PRIME MINISTER of Dominica Roosevelt Skerritt on Monday reassured CARICOM that the Organisation of the Eastern Caribbean States (OECS) are supporting the CARICOM Single Market and Economy (CSME).
Mr. Skerritt was speaking to staff of the CARICOM secretariat in Georgetown, Guyana.
He denounced suggestions that the OECS, now celebrating its 25th anniversary, was operating independent of the Caribbean community.
OECS members, Antigua and Barbuda, Dominica, Grenada, St. Kitts and Nevis, St. Lucia, and St. Vincent and the Grenadines are due to sign on to the single market by June 30.

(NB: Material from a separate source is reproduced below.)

sort is unchecked against measurements", "r²SCAN": 20.14, "HSE06": 20.14, "PBEsol": 19.79}, {"member": "hydroxylated monoclinic HfO₂(-111), with 2.3 terminal OH and 2.3 bridging OH per nm²", "note": "4f7/2 of Hf in Hf(OMe)4, bonded to 4 O, and to 2 O of the surface; its sort is unchecked against measurements", "r²SCAN": 21.43, "HSE06": 21.44, "PBEsol": 21.06}, {"member": "amorphous SiO₂ with 4.1 OH per nm²", "note": "4f7/2 of Hf in Hf(OMe)4, bonded to 4 O, and to O of the surface; its sort is unchecked against measurements", "r²SCAN": 21.99, "HSE06": 22.02, "PBEsol": 21.61}, {"member": "α-cristobalite SiO₂(101) with 4.9 single silanols per nm²", "note": "4f7/2 of Hf in Hf(OMe)4, bonded to 4 O, and to 2 O of the surface; its sort is unchecked against measurements", "r²SCAN": 21.7, "HSE06": 21.73, "PBEsol": 21.34}, {"member": "amorphous SiO₂ with 4.1 Si–CH₃ per nm²", "note": "4f7/2 of Hf in Hf(OMe)4, bonded to 4 O, and to O of the surface; its sort is unchecked against measurements", "r²SCAN": 21.47, "HSE06": 21.5, "PBEsol": 21.07}], "agreement": {"margin": 0.1, "all methods": {"on_each_member's_sign": {"agree": 6, "disagree": 0}, "on_each_pair's_order": {"agree": 13, "disagree": 0, "too_close_to_tell": 2}}, "HSE06 against r²SCAN": {"on_each_member's_sign": {"agree": 6, "disagree": 0}, "on_each_pair's_order": {"agree": 13, "disagree": 0, "too_close_to_tell": 2}, "mean_difference": 0.015, "mean_absolute_difference_as_percent_of_the_mean_size": 0.1, "mean_absolute_difference_in_changes_between_members_as_percent_of_their_mean_size": 2.2}, "PBEsol against r²SCAN": {"on_each_member's_sign": {"agree": 6, "disagree": 0}, "on_each_pair's_order": {"agree": 13, "disagree": 0, "too_close_to_tell": 2}, "mean_difference": -0.367, "mean_absolute_difference_as_percent_of_the_mean_size": 1.7, "mean_absolute_difference_in_changes_between_members_as_percent_of_their_mean_size": 2.9}}}, {"quantity": "O 1s binding energy from the clean face's vacuum level, in eV", "methods_and_checks": ["Plane-wave PAW DFT in VASP 6.6.1, as the difference of total energies with and without a core hole, corrected on a surface for the hole's periodic images. Each functional takes the same structure, which r²SCAN+rVV10 in our DFT code relaxed, mostly from a learned potential's proposal. Each element's binding energies are tied to one measured line, so the functionals' agreement on their size shows little, and it's their changes between members that test them. A member with unlike atoms of an element gives the sort that its note names. Outside metals each face has its own zero, its vacuum level, so a change of binding energy between faces includes that of their potentials, and spectra wouldn't show it as it stands. Members can differ in their site and coverage, and their own records have the known errors."], "members": [{"member": "β-Si₃N₄(0001) with 6.0 NH₂ and 6.0 NH per nm²", "note": "1s of O in Hf(OMe)4, bonded to C and Hf; its sort is unchecked against measurements", "r²SCAN": 535.24, "HSE06": 535.2, "PBEsol": 535.36}, {"member": "hydroxylated α-Al₂O₃(0001), with 15.3 bridging OH per nm²", "note": "1s of O in Hf(OMe)4, bonded to C and Hf; the mean of 1 at 534.49 and 3 at 535.08 in r²SCAN; its sort is unchecked against measurements", "r²SCAN": 534.93, "HSE06": 534.87, "PBEsol": 535.09}, {"member": "hydroxylated monoclinic HfO₂(-111), with 2.3 terminal OH and 2.3 bridging OH per nm²", "note": "1s of O in Hf(OMe)4, bonded to C and Hf, and to Hf of the surface; its sort is unchecked against measurements", "r²SCAN": 536.5, "HSE06": 536.5, "PBEsol": 536.6}, {"member": "amorphous SiO₂ with 4.1 OH per nm²", "note": "1s of O in Hf(OMe)4, bonded to C and Hf, and to Si of the surface; its sort is unchecked against measurements", "r²SCAN": 538.02, "HSE06": 538.04, "PBEsol": 538.09}, {"member": "α-cristobalite SiO₂(101) with 4.9 single silanols per nm²", "note": "1s of O in Hf(OMe)4, bonded to C and Hf; its sort is unchecked against measurements", "r²SCAN": 536.63, "HSE06": 536.6, "PBEsol": 536.74}, {"member": "amorphous SiO₂ with 4.1 Si–CH₃ per nm²", "note": "1s of O in Hf(OMe)4, bonded to C and Hf, and to Si of the surface; its sort is unchecked against measurements", "r²SCAN": 537.8, "HSE06": 537.8, "PBEsol": 537.83}], "agreement": {"margin": 0.1, "all methods": {"on_each_member's_sign": {"agree": 6, "disagree": 0}, "on_each_pair's_order": {"agree": 14, "disagree": 0, "too_close_to_tell": 1}}, "HSE06 against r²SCAN": {"on_each_member's_sign": {"agree": 6, "disagree": 0}, "on_each_pair's_order": {"agree": 14, "disagree": 0, "too_close_to_tell": 1}, "mean_difference": -0.0183, "mean_absolute_difference_as_percent_of_the_mean_size": 0.0, "mean_absolute_difference_in_changes_between_members_as_percent_of_their_mean_size": 2.4}, "PBEsol against r²SCAN": {"on_each_member's_sign": {"agree": 6, "disagree": 0}, "on_each_pair's_order": {"agree": 15, "disagree": 0}, "mean_difference": 0.0983, "mean_absolute_difference_as_percent_of_the_mean_size": 0.0, "mean_absolute_difference_in_changes_between_members_as_percent_of_their_mean_size": 3.5}}}, {"quantity": "C 1s binding energy from the clean face's vacuum level, in eV", "methods_and_checks": ["Plane-wave PAW DFT in VASP 6.6.1, as the difference of total energies with and without a core hole, corrected on a surface for the hole's periodic images. Each functional takes the same structure, which r²SCAN+rVV10 in our DFT code relaxed, mostly from a learned potential's proposal. Each element's binding energies are tied to one measured line, so the functionals' agreement on their size shows little, and it's their changes between members that test them. A member with unlike atoms of an element gives the sort that its note names. Outside metals each face has its own zero, its vacuum level, so a change of binding energy between faces includes that of their potentials, and spectra wouldn't show it as it stands. Members can differ in their site and coverage, and their own records have the known errors."], "members": [{"member": "β-Si₃N₄(0001) with 6.0 NH₂ and 6.0 NH per nm²", "note": "1s of C in Hf(OMe)4, bonded to 3 H and O; its sort is unchecked against measurements", "r²SCAN": 290.42, "HSE06": 290.43, "PBEsol": 290.35}, {"member": "hydroxylated α-Al₂O₃(0001), with 15.3 bridging OH per nm²", "note": "1s of C in Hf(OMe)4, bonded to 3 H and O; its sort is unchecked against measurements", "r²SCAN": 289.92, "HSE06": 289.91, "PBEsol": 289.89}, {"member": "hydroxylated monoclinic HfO₂(-111), with 2.3 terminal OH and 2.3 bridging OH per nm²", "note": "1s of C in Hf(OMe)4, bonded to 3 H and O; its sort is unchecked against measurements", "r²SCAN": 291.16, "HSE06": 291.19, "PBEsol": 291.07}, {"member": "amorphous SiO₂ with 4.1 OH per nm²", "note": "1s of C in Hf(OMe)4, bonded to 3 H and O; its sort is unchecked against measurements", "r²SCAN": 291.67, "HSE06": 291.7, "PBEsol": 291.6}, {"member": "α-cristobalite SiO₂(101) with 4.9 single silanols per nm²", "note": "1s of C in Hf(OMe)4, bonded to 3 H and O; its sort is unchecked against measurements", "r²SCAN": 291.4, "HSE06": 291.41, "PBEsol": 291.32}, {"member": "amorphous SiO₂ with 4.1 Si–CH₃ per nm²", "note": "1s of C in Hf(OMe)4, bonded to 3 H and O; the mean of 2 at 290.76 and 2 at 291.60 in r²SCAN; its sort is unchecked against measurements", "r²SCAN": 291.18, "HSE06": 291.2, "PBEsol": 291.04}], "agreement": {"margin": 0.1, "all methods": {"on_each_member's_sign": {"agree": 6, "disagree": 0}, "on_each_pair's_order": {"agree": 14, "disagree": 0, "too_close_to_tell": 1}}, "HSE06 against r²SCAN": {"on_each_member's_sign": {"agree": 6, "disagree": 0}, "on_each_pair's_order": {"agree": 14, "disagree": 0, "too_close_to_tell": 1}, "mean_difference": 0.015, "mean_absolute_difference_as_percent_of_the_mean_size": 0.0, "mean_absolute_difference_in_changes_between_members_as_percent_of_their_mean_size": 2.3}, "PBEsol against r²SCAN": {"on_each_member's_sign": {"agree": 6, "disagree": 0}, "on_each_pair's_order": {"agree": 14, "disagree": 0, "too_close_to_tell": 1}, "mean_difference": -0.08, "mean_absolute_difference_as_percent_of_the_mean_size": 0.0, "mean_absolute_difference_in_changes_between_members_as_percent_of_their_mean_size": 5.3}}}]}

This comes six months after Barbados, Belize, Guyana, Jamaica, Suriname and Trinidad and Tobago signed on to formalise their participation at a formal ceremony in Jamaica on January 30.
He said the formation of the economic union among the OECS member states was dictated by the effort to increase bargaining power for the development for the sub-region's small population of half a million.
Referring to OECS as a 'sub-set of CARICOM', Mr. Skerritt said that moves by the grouping's member states to enact single market legislation proved its support for the integration process.
Admitting that there were challenges confronting OECS in the run-up to their participation in the Single Market, he said OECS Heads of Government were seeking a common position to enter as a bloc.
Mr. Skerritt holds responsibility for Free Movement under the CARICOM Heads of Government Quasi Cabinet arrangements.